Problem
Reproduce all of the data exactly.

##### Collected material

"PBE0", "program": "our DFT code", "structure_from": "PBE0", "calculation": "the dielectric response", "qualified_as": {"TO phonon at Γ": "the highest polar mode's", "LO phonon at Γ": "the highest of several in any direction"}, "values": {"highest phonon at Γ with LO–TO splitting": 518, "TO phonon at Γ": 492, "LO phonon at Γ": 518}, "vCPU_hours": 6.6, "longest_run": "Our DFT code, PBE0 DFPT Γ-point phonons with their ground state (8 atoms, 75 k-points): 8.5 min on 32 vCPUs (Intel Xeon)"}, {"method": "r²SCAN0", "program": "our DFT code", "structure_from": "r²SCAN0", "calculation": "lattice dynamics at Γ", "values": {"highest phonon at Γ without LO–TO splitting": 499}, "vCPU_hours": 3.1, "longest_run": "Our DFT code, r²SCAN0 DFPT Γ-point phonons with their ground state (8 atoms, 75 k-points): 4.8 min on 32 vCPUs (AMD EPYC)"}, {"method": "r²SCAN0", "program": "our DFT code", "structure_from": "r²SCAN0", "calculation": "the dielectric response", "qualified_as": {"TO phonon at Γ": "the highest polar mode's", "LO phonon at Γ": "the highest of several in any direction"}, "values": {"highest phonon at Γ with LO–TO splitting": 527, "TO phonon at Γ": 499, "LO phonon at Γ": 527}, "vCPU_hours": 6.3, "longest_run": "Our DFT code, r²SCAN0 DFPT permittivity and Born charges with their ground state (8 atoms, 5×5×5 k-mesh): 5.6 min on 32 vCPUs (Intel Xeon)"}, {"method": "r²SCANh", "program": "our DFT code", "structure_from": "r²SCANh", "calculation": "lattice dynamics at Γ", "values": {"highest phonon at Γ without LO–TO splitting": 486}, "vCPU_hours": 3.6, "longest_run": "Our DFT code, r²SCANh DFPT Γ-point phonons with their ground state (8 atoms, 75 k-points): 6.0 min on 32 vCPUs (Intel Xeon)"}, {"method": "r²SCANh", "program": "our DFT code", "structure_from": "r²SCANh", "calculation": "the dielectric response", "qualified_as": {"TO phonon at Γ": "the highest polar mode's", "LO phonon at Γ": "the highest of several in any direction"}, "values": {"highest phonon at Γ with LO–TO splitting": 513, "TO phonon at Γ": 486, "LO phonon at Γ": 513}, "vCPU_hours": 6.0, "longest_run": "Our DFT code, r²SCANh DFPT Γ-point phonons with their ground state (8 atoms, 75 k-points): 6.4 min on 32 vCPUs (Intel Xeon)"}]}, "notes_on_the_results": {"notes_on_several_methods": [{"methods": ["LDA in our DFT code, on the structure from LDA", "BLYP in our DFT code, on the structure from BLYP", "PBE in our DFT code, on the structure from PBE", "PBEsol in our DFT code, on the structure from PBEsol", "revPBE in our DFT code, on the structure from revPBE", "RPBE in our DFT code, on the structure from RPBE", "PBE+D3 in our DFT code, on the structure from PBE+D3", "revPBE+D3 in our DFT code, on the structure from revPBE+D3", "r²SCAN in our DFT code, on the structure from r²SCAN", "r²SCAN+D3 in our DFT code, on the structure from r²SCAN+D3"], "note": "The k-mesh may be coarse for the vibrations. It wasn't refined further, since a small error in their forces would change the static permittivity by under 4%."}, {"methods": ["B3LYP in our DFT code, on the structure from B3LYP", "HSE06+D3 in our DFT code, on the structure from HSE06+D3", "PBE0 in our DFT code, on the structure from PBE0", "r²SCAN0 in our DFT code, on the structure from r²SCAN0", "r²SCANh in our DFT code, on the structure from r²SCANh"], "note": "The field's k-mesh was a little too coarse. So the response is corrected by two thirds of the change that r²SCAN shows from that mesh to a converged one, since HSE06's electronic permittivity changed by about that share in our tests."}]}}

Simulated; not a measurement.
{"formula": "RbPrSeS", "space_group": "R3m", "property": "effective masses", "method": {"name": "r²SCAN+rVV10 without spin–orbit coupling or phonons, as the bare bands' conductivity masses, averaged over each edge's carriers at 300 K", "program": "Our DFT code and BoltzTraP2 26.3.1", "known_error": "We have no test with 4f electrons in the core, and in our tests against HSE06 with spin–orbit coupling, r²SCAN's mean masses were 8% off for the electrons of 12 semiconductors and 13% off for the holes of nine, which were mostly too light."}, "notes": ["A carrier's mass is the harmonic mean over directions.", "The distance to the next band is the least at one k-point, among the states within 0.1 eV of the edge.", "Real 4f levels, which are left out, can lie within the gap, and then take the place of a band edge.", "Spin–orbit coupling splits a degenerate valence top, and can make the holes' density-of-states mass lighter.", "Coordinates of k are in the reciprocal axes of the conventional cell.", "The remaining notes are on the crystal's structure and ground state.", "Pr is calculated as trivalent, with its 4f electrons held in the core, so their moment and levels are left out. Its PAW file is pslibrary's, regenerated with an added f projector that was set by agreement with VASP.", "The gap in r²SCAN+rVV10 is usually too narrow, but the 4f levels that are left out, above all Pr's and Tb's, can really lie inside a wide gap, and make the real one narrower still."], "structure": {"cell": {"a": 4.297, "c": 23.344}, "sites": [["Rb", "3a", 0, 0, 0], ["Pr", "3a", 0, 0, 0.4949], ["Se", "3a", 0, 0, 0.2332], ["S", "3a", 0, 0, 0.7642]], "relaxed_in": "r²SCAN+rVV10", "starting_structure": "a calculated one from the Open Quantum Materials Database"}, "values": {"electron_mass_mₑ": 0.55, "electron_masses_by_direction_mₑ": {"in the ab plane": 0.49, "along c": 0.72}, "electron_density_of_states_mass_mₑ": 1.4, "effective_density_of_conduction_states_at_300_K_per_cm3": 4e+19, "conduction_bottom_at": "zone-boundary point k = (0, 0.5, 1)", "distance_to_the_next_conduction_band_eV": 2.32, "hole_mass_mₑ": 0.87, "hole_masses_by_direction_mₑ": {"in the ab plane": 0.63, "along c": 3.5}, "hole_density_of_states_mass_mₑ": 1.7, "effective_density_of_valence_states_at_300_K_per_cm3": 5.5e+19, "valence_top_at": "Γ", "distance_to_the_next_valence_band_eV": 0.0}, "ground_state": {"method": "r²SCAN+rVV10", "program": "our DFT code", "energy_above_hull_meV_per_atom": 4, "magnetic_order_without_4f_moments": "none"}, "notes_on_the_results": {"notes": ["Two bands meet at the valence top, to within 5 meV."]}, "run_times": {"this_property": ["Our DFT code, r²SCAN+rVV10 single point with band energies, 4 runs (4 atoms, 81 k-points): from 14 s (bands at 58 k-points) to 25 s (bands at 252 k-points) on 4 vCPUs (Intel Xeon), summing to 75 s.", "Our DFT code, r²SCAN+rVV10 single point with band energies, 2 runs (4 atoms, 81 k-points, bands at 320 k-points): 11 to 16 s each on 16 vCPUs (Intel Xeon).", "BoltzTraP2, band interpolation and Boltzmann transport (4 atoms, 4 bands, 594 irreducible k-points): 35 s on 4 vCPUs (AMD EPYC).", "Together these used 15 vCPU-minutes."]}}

##########

Output of the exercise
"PBE0", "program": "our DFT code", "structure_from": "PBE0", "calculation": "the dielectric response", "qualified_as": {"TO phonon at Γ": "the highest polar mode's", "LO phonon at Γ": "the highest of several in any direction"}, "values": {"highest phonon at Γ with LO–TO splitting": 518, "TO phonon at Γ": 492, "LO phonon at Γ": 518}, "vCPU_hours": 6.6, "longest_run": "Our DFT code, PBE0 DFPT Γ-point phonons with their ground state (8 atoms, 75 k-points): 8.5 min on 32 vCPUs (Intel Xeon)"}, {"method": "r²SCAN0", "program": "our DFT code", "structure_from": "r²SCAN0", "calculation": "lattice dynamics at Γ", "values": {"highest phonon at Γ without LO–TO splitting": 499}, "vCPU_hours": 3.1, "longest_run": "Our DFT code, r²SCAN0 DFPT Γ-point phonons with their ground state (8 atoms, 75 k-points): 4.8 min on 32 vCPUs (AMD EPYC)"}, {"method": "r²SCAN0", "program": "our DFT code", "structure_from": "r²SCAN0", "calculation": "the dielectric response", "qualified_as": {"TO phonon at Γ": "the highest polar mode's", "LO phonon at Γ": "the highest of several in any direction"}, "values": {"highest phonon at Γ with LO–TO splitting": 527, "TO phonon at Γ": 499, "LO phonon at Γ": 527}, "vCPU_hours": 6.3, "longest_run": "Our DFT code, r²SCAN0 DFPT permittivity and Born charges with their ground state (8 atoms, 5×5×5 k-mesh): 5.6 min on 32 vCPUs (Intel Xeon)"}, {"method": "r²SCANh", "program": "our DFT code", "structure_from": "r²SCANh", "calculation": "lattice dynamics at Γ", "values": {"highest phonon at Γ without LO–TO splitting": 486}, "vCPU_hours": 3.6, "longest_run": "Our DFT code, r²SCANh DFPT Γ-point phonons with their ground state (8 atoms, 75 k-points): 6.0 min on 32 vCPUs (Intel Xeon)"}, {"method": "r²SCANh", "program": "our DFT code", "structure_from": "r²SCANh", "calculation": "the dielectric response", "qualified_as": {"TO phonon at Γ": "the highest polar mode's", "LO phonon at Γ": "the highest of several in any direction"}, "values": {"highest phonon at Γ with LO–TO splitting": 513, "TO phonon at Γ": 486, "LO phonon at Γ": 513}, "vCPU_hours": 6.0, "longest_run": "Our DFT code, r²SCANh DFPT Γ-point phonons with their ground state (8 atoms, 75 k-points): 6.4 min on 32 vCPUs (Intel Xeon)"}]}, "notes_on_the_results": {"notes_on_several_methods": [{"methods": ["LDA in our DFT code, on the structure from LDA", "BLYP in our DFT code, on the structure from BLYP", "PBE in our DFT code, on the structure from PBE", "PBEsol in our DFT code, on the structure from PBEsol", "revPBE in our DFT code, on the structure from revPBE", "RPBE in our DFT code, on the structure from RPBE", "PBE+D3 in our DFT code, on the structure from PBE+D3", "revPBE+D3 in our DFT code, on the structure from revPBE+D3", "r²SCAN in our DFT code, on the structure from r²SCAN", "r²SCAN+D3 in our DFT code, on the structure from r²SCAN+D3"], "note": "The k-mesh may be coarse for the vibrations. It wasn't refined further, since a small error in their forces would change the static permittivity by under 4%."}, {"methods": ["B3LYP in our DFT code, on the structure from B3LYP", "HSE06+D3 in our DFT code, on the structure from HSE06+D3", "PBE0 in our DFT code, on the structure from PBE0", "r²SCAN0 in our DFT code, on the structure from r²SCAN0", "r²SCANh in our DFT code, on the structure from r²SCANh"], "note": "The field's k-mesh was a little too coarse. So the response is corrected by two thirds of the change that r²SCAN shows from that mesh to a converged one, since HSE06's electronic permittivity changed by about that share in our tests."}]}}

Simulated; not a measurement.
{"formula": "RbPrSeS", "space_group": "R3m", "property": "effective masses", "method": {"name": "r²SCAN+rVV10 without spin–orbit coupling or phonons, as the bare bands' conductivity masses, averaged over each edge's carriers at 300 K", "program": "Our DFT code and BoltzTraP2 26.3.1", "known_error": "We have no test with 4f electrons in the core, and in our tests against HSE06 with spin–orbit coupling, r²SCAN's mean masses were 8% off for the electrons of 12 semiconductors and 13% off for the holes of nine, which were mostly too light."}, "notes": ["A carrier's mass is the harmonic mean over directions.", "The distance to the next band is the least at one k-point, among the states within 0.1 eV of the edge.", "Real 4f levels, which are left out, can lie within the gap, and then take the place of a band edge.", "Spin–orbit coupling splits a degenerate valence top, and can make the holes' density-of-states mass lighter.", "Coordinates of k are in the reciprocal axes of the conventional cell.", "The remaining notes are on the crystal's structure and ground state.", "Pr is calculated as trivalent, with its 4f electrons held in the core, so their moment and levels are left out. Its PAW file is pslibrary's, regenerated with an added f projector that was set by agreement with VASP.", "The gap in r²SCAN+rVV10 is usually too narrow, but the 4f levels that are left out, above all Pr's and Tb's, can really lie inside a wide gap, and make the real one narrower still."], "structure": {"cell": {"a": 4.297, "c": 23.344}, "sites": [["Rb", "3a", 0, 0, 0], ["Pr", "3a", 0, 0, 0.4949], ["Se", "3a", 0, 0, 0.2332], ["S", "3a", 0, 0, 0.7642]], "relaxed_in": "r²SCAN+rVV10", "starting_structure": "a calculated one from the Open Quantum Materials Database"}, "values": {"electron_mass_mₑ": 0.55, "electron_masses_by_direction_mₑ": {"in the ab plane": 0.49, "along c": 0.72}, "electron_density_of_states_mass_mₑ": 1.4, "effective_density_of_conduction_states_at_300_K_per_cm3": 4e+19, "conduction_bottom_at": "zone-boundary point k = (0, 0.5, 1)", "distance_to_the_next_conduction_band_eV": 2.32, "hole_mass_mₑ": 0.87, "hole_masses_by_direction_mₑ": {"in the ab plane": 0.63, "along c": 3.5}, "hole_density_of_states_mass_mₑ": 1.7, "effective_density_of_valence_states_at_300_K_per_cm3": 5.5e+19, "valence_top_at": "Γ", "distance_to_the_next_valence_band_eV": 0.0}, "ground_state": {"method": "r²SCAN+rVV10", "program": "our DFT code", "energy_above_hull_meV_per_atom": 4, "magnetic_order_without_4f_moments": "none"}, "notes_on_the_results": {"notes": ["Two bands meet at the valence top, to within 5 meV."]}, "run_times": {"this_property": ["Our DFT code, r²SCAN+rVV10 single point with band energies, 4 runs (4 atoms, 81 k-points): from 14 s (bands at 58 k-points) to 25 s (bands at 252 k-points) on 4 vCPUs (Intel Xeon), summing to 75 s.", "Our DFT code, r²SCAN+rVV10 single point with band energies, 2 runs (4 atoms, 81 k-points, bands at 320 k-points): 11 to 16 s each on 16 vCPUs (Intel Xeon).", "BoltzTraP2, band interpolation and Boltzmann transport (4 atoms, 4 bands, 594 irreducible k-points): 35 s on 4 vCPUs (AMD EPYC).", "Together these used 15 vCPU-minutes."]}}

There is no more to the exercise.